First step…install pngquant

If you’re on MacOS, simply do:

Bash
brew install pngquant

Running pngquant

The next step is to run pngquant on all your files you wish to optimize.

For example, if I have my .png files in my app/assets/images directory, I would do the following:

Bash
cd app/assets/images

# Grab all png's by recursing through current directory.
# Quality and speed can be adjusted to personal needs.
# this is what I use.
pngquant ./**/*.png -quality 65-80 -speed 1

This will generate a bunch of files with the -fs8.png suffix like so:

Bash
.
├── file-1.png
├── file-1-fs8.png
├── file-2.png
├── file-2-fs8.png
├── file-3.png
├── file-3-fs8.png
├── file-4.png
└── file-4-fs8.png

Im sure theres a way to have pngquant overwrite your files, but this lets me do an easy comparison of before / after sizes. Then I’ll rename the newly optimized files to overwrite their original file.

Bash Command

This is the command I use to rewrite all my newly optimized images to overwrite their parent.

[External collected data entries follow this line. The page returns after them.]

{"compound": "Mg₂Rh₂Tb", "space_group": "I4/mmm, no. 139", "method": "ML-r2SCAN meta-GGA", "largest gap in the vibrational density of states (VDOS) [cm-1]": 20}
{"compound": "Co4OF11", "space_group": "C2", "method": "ML-r2SCAN+U", "largest gap in the vibrational density of states (VDOS) [cm-1]": 54}
{"compound": "ZrBiSbO₆", "space_group": "P4₂nm, no. 102", "method": "ML-r2SCAN+U", "largest gap in the vibrational density of states (VDOS) [cm-1]": 18}
{"compound": "Pt₄Ga₁₂Ca₄S", "space_group": "P6₃/m, no. 176", "method": "ML-r2SCAN+rVV10", "largest gap in the vibrational density of states (VDOS) [cm-1]": 6}
{"compound": "LaZn2VN4", "space_group": "Pmn21", "method": "ML-r2SCAN meta-GGA", "largest gap in the vibrational density of states (VDOS) [cm-1]": 94}
{"compound": "ZrAgKSeS₂", "space_group": "P2₁/m, no. 11", "method": "ML-r2SCAN meta-GGA", "largest gap in the vibrational density of states (VDOS) [cm-1]": 2}
{"compound": "MnCu₂O₄", "space_group": "I4₁/a, no. 88", "method": "ML-r2SCAN meta-GGA", "largest gap in the vibrational density of states (VDOS) [cm-1]": 13}
{"compound": "Rb₈SiGe₃F₂₄", "space_group": "Fm3̄m, no. 225", "method": "ML-r2SCAN+rVV10", "largest gap in the vibrational density of states (VDOS) [cm-1]": 116}
{"compound": "TaY₃O₇", "space_group": "P1̄, no. 2", "method": "ML-r2SCAN meta-GGA", "largest gap in the vibrational density of states (VDOS) [cm-1]": 31}
{"compound": "ZrTaP₃O₁₂", "space_group": "R3c, no. 161", "method": "ML-r2SCAN meta-GGA", "largest gap in the vibrational density of states (VDOS) [cm-1]": 272}
{"compound": "RhBa₂F₈", "space_group": "C2/m, no. 12", "method": "ML-r2SCAN+rVV10", "largest gap in the vibrational density of states (VDOS) [cm-1]": 76}
{"compound": "RhFe₈", "space_group": "I4/mmm, no. 139", "method": "ML-r2SCAN meta-GGA", "largest gap in the vibrational density of states (VDOS) [cm-1]": 0}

Use with caution :)

Bash
for FILE in ./**/*-fs8.png; do original=${FILE%%-fs8.png}; mv "$FILE" "$original.png"; done

Pulling it all together

Quick easy command to do it all at once.

Bash
pngquant ./**/*.png -quality 65-80 -speed 1
for FILE in ./**/*-fs8.png; do original=${FILE%%-fs8.png}; mv "$FILE" "$original.png"; done

By using this method, I managed to get my ~2-4mb PNGs in a site I’m working on down to ~100-400kb.

Thats it! May your png’s be forever optimized!